An American Scientist on the Research Frontier: Edward Morley, Community, and Radical Ideas in Nineteenth-Century Science
An American Scientist on the Research Frontier is the first scholarly study of the nineteenth-century American scientist Edward Williams Morley. In part, it is the long-overdue story of a man who lent his name to the Michelson and Morley Ether-Drift Experiment, and who conclusively established the atomic weight of oxygen. It is also the untold story of science in provincial America: what Hamerla presents as science on the "American research frontier".
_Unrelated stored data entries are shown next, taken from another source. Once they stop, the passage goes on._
Computed values

Within MACE-MPA-0 (machine-learned potential), neutral copper on the iridium site in tetragonal IrCuAl₄ (I422, #97) (24-atom supercell, referenced to the pure elements) is found to have a formation energy of 1.94 eV.
A neutral cesium-site vacancy in perovskite cesium cadmium fluoride (40-atom supercell, referenced to the pure elements) was studied in PBEsol (remark: doubtful: it includes the strain energy of another functional's geometry), where its formation energy equals 6.08 eV.
Within LDA, orthorhombic In₃AlTe₄ (Cmcm, #63) (remark: doubtful: it includes the strain energy of another functional's geometry) is found to have a formation energy of -0.25 eV/atom.
cubic Fe (iron) (Fm3̄m, #225) was studied in LDA (remark: doubtful), where its density of states within about 0.4 eV of the Fermi level equals 1.631 states/eV per atom.
Within PET-OMAD-S (machine-learned potential), a neutral selenium self-interstitial in monoclinic WMoSe₄ (C2/m, #12) (24-atom supercell, referenced to the pure elements) (remark: doubtful: it includes the strain energy of another functional's geometry) is found to have a formation energy of 2.52 eV.
The (110) surface plane of double perovskite Cs₂AgInF₆ (Fm3̄m, #225) (d_slab = 6.4 Å) was studied in PBEsol, where its mean distance to the nearest neighbour equals 2.278 Å, its distance between the film's outermost nuclei equals 5.628 Å and its shortest distance between two atoms equals 2.017 Å.
Within LDA, the (112̄0) surface plane of rhombohedral BaHfO₂ (R3m, #160) (d_slab = 5.5 Å) is found to have an ionization energy of 1.86 eV.
Within PBE+D3(BJ), Janus SnSSe (P3m1, #156) is found to have a hole mass (harmonic mean over directions) of 0.707 m_e.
| formula | case | method | remark | average Hf-O back-bond ICOHP before surface modification (bonds that stay intact, surface Hf that receives 1 added Cl) [eV] | back-bond strength as mean ICOHP after modification, intact Hf–O bonds of surface Hf bonded to 1 added Cl [eV] |
|---|---|---|---|---|---|
| amorphous HfO2 with 6.7 OH per nm², after adsorbing 5.0 HCl per nm² | 1.20 nm² cell | r2SCAN+rVV10 | a rebuilt layer, which a real surface needn't reach; from a provisional projection; one patch of a glass that a learned potential made | -4.23 | -4.26 |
Calculated properties

Task: estimate the GGA-PBEsol result for Si incorporated on the As sublattice (Si_{As}) in Hf6MnAs2 (P-62m) (sublattice concentration 1/6).
Answer: substitutional energy 0.6 eV

Q: What does r²SCAN+rVV10 give for W incorporated on the Cr sublattice (W_{Cr}) in CrFeIr2 (Pmm2) (sublattice concentration 1/8) (remark: doubtful: it includes the strain energy of another functional's geometry)?
A: The substitutional energy is -1.5 eV.

Q: What does GGA-PBEsol give for Ge incorporated on the Si sublattice (Ge_{Si}) (4-fold site) in Sr2MgPd4Si3 (P-4m2) (sublattice concentration 1/12)?
A: The substitutional energy is -0.1 eV.

Q: What does HSE give for Se incorporated on the P sublattice (Se_{P}) in CdGePAs (Cc) (sublattice concentration 1/8) (remark: doubtful: it includes the strain energy of another functional's geometry)?
A: The substitutional energy is 0.5 eV.

Q: What does PET-OMat-S (machine-learned potential) give for Ni incorporated on the Pt sublattice (Ni_{Pt}) (6-fold site) in La3Pt4Ga4 (C2/m) (sublattice concentration 1/12)?
A: The substitutional energy is 1.2 eV.

Q: What does GGA-PBEsol give for vanadium incorporated on the Ti sublattice in Cr2TiTa2C5 (R3m) (sublattice concentration 1/4) (remark: not the ground state; doubtful: the cells may differ in a second way, such as a distortion that only some of them made, so their differences needn't come from the stated change)?
A: The substitutional energy is 0.8 eV.

Q: What does HSE give for Sn incorporated on the Pd sublattice (Sn_{Pd}) (next to 2 Pd and 8 Ti) in Ti3Pd5 (P4/mmm) (sublattice concentration 1/20)?
A: The substitutional energy is 0.4 eV.

Q: What does GGA-PBEsol give for Sb incorporated on the Si sublattice (Sb_{Si}) in YRh4Si2 (P4_2/mnm) (sublattice concentration 1/8)?
A: The substitutional energy is 1.4 eV.

Task: estimate the r²SCAN result for Fe incorporated on the Nb sublattice (Fe_{Nb}) in Nb2C (P-3m1) (sublattice concentration 1/18).
Answer: substitutional energy 2.5 eV

Q: What does LDA give for Rh incorporated on the Pd sublattice (Rh_{Pd}) in Pd3In (Pm-3m) (sublattice concentration 1/24) (remark: doubtful: it includes the strain energy of another functional's geometry)?
A: The substitutional energy is 0.7 eV.

Q: What does r²SCAN give for Fe incorporated on the Ir sublattice (Fe_{Ir}) in IrGaAl4 (Fddd) (sublattice concentration 1/4)?
A: The substitutional energy is 2.9 eV.

Task: estimate the HSE result for Cr incorporated on the Ca sublattice (Cr_{Ca}) in fluorite CaF2 (sublattice concentration 1/8).
Answer: substitutional energy 4.5 eV

Task: estimate the LDA result for Al incorporated on the Ge sublattice (Al_{Ge}) in Ag2FeGeSe4 (Pm) (sublattice concentration 1/4) (remark: doubtful: it includes the strain energy of another functional's geometry).
Answer: substitutional energy -1.8 eV

Q: What does WC give for Ge incorporated on the Al sublattice (Ge_{Al}) in Sr2AlBiO6 (P2_1/c) (sublattice concentration 1/4) (remark: doubtful: it includes the strain energy of another functional's geometry)?
A: The substitutional energy is 3.1 eV.

Q: What does SevenNet-l3i5 (machine-learned potential) give for Ir incorporated on the Co sublattice (Ir_{Co}) in LaCo (P6_3/mmc) (sublattice concentration 1/16)?
A: The substitutional energy is -1.3 eV.

Q: What does SevenNet-l3i5 (machine-learned potential) give for Se substituting for O in rock-salt ZnO (Fm-3m) (1 in 27)?
A: The substitutional energy is 3.8 eV.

Within AM05, hafnium(IV) sulfide (C2/m, No. 12) (remark: doubtful: it includes the strain energy of another functional's geometry) is found to have a ΔH_f of -1.4 eV per atom.

AgLiTe (Cmme, No. 67) was studied in PET-OMat-S+D3(BJ) (machine-learned potential) (remark: doubtful: it relaxed to a cell whose proportions differ from the given one's by over 8%), where its ΔH_f equals -0.4 eV per atom.

Sn2CdHgSb4 (I-4, No. 82) was studied in rev-vdW-DF2, where its ΔH_f equals 0.0 eV per atom.

ordered Mg0.25Zn1.75Si (P-43m, No. 215) was studied in PET-OMat-S (machine-learned potential), where its ΔH_f equals 0.1 eV per atom.

YK2O6Cl (Fm-3m, No. 225) was studied in r²SCAN+D3(BJ)-ATM, where its ΔH_f equals -1.2 eV per atom.

HgMg3S3Se (Cm, No. 8) was studied in LDA, where its ΔH_f equals -1.1 eV per atom.

RbO2Cl (C2/c, No. 15) was studied in MACE-MPA-0 (machine-learned potential) (remark: doubtful: it relaxed to a cell whose proportions differ from the given one's by over 8%), where its ΔH_f equals -0.9 eV per atom.

Within r²SCAN+D4, SrP4 (P21/c) is found to have a ΔH_f of -0.6 eV per atom.

ZnMgP (C2/m, No. 12) was studied in PET-OMat-S (machine-learned potential), where its ΔH_f equals -0.3 eV per atom.

AlInMg5 (P4/mmm, No. 123) was studied in LDA (remark: doubtful: it includes the strain energy of another functional's geometry), where its ΔH_f equals 0.0 eV per atom.

Within r2SCAN, In2Sc2YN5 (I4/mmm, No. 139) is found to have a ΔH_f of -1.2 eV per atom.

Within PBEsol, PtSnS (Pca21) is found to have a ΔH_f of -0.6 eV per atom.

Within PBEsol, Zn2NaKSb2 (P-3m1, No. 164) is found to have a ΔH_f of -0.3 eV per atom.

IrV6Ge (Pm-3, No. 200) was studied in r2SCAN, where its ΔH_f equals -0.5 eV per atom.

Within r²SCAN+D3(BJ)-ATM, In6Cd2Sr2O12Te (Fmm2, No. 42) (remark: doubtful: it includes the strain energy of another functional's geometry) is found to have a ΔH_f of -1.7 eV per atom.

MoSiGe (P3212) was studied in BEEF-vdW, where its ΔH_f equals -0.2 eV per atom.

Calculated properties

| Formula | Case | Method | Shortest center-to-ligand Co-O distance [Å] | Longest Co(center)–O(ligand) distance [Å] | ∠O–Co–O [deg] |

Hamerla carefully and usefully directs our attention away from more familiar sites of scientific activity during the nineteenth century, such as Harvard, Yale and Johns Hopkins. In so doing, he expands and reframes our understanding of how—and where—important scientific inquiry occurred during these years: not only in the Northeastern centers of elite academia, but also in the vastly different cultural contexts of Hudson and Cleveland, Ohio.
This important examination of Morley’s struggle for personal and professional legitimacy extends and transforms our understanding of science during a foundational period, and leads to a number of unique conclusions that are vital to the literature and historiography of science. By revealing important aspects of the scientific culture of the American heartland, An American Scientist on the Research Frontier deepens our understanding of an individual scientist and of American science more broadly. In so doing, Hamerla changes the way we approach and understand the creation of scientific knowledge, scientific communities, and the history of science itself.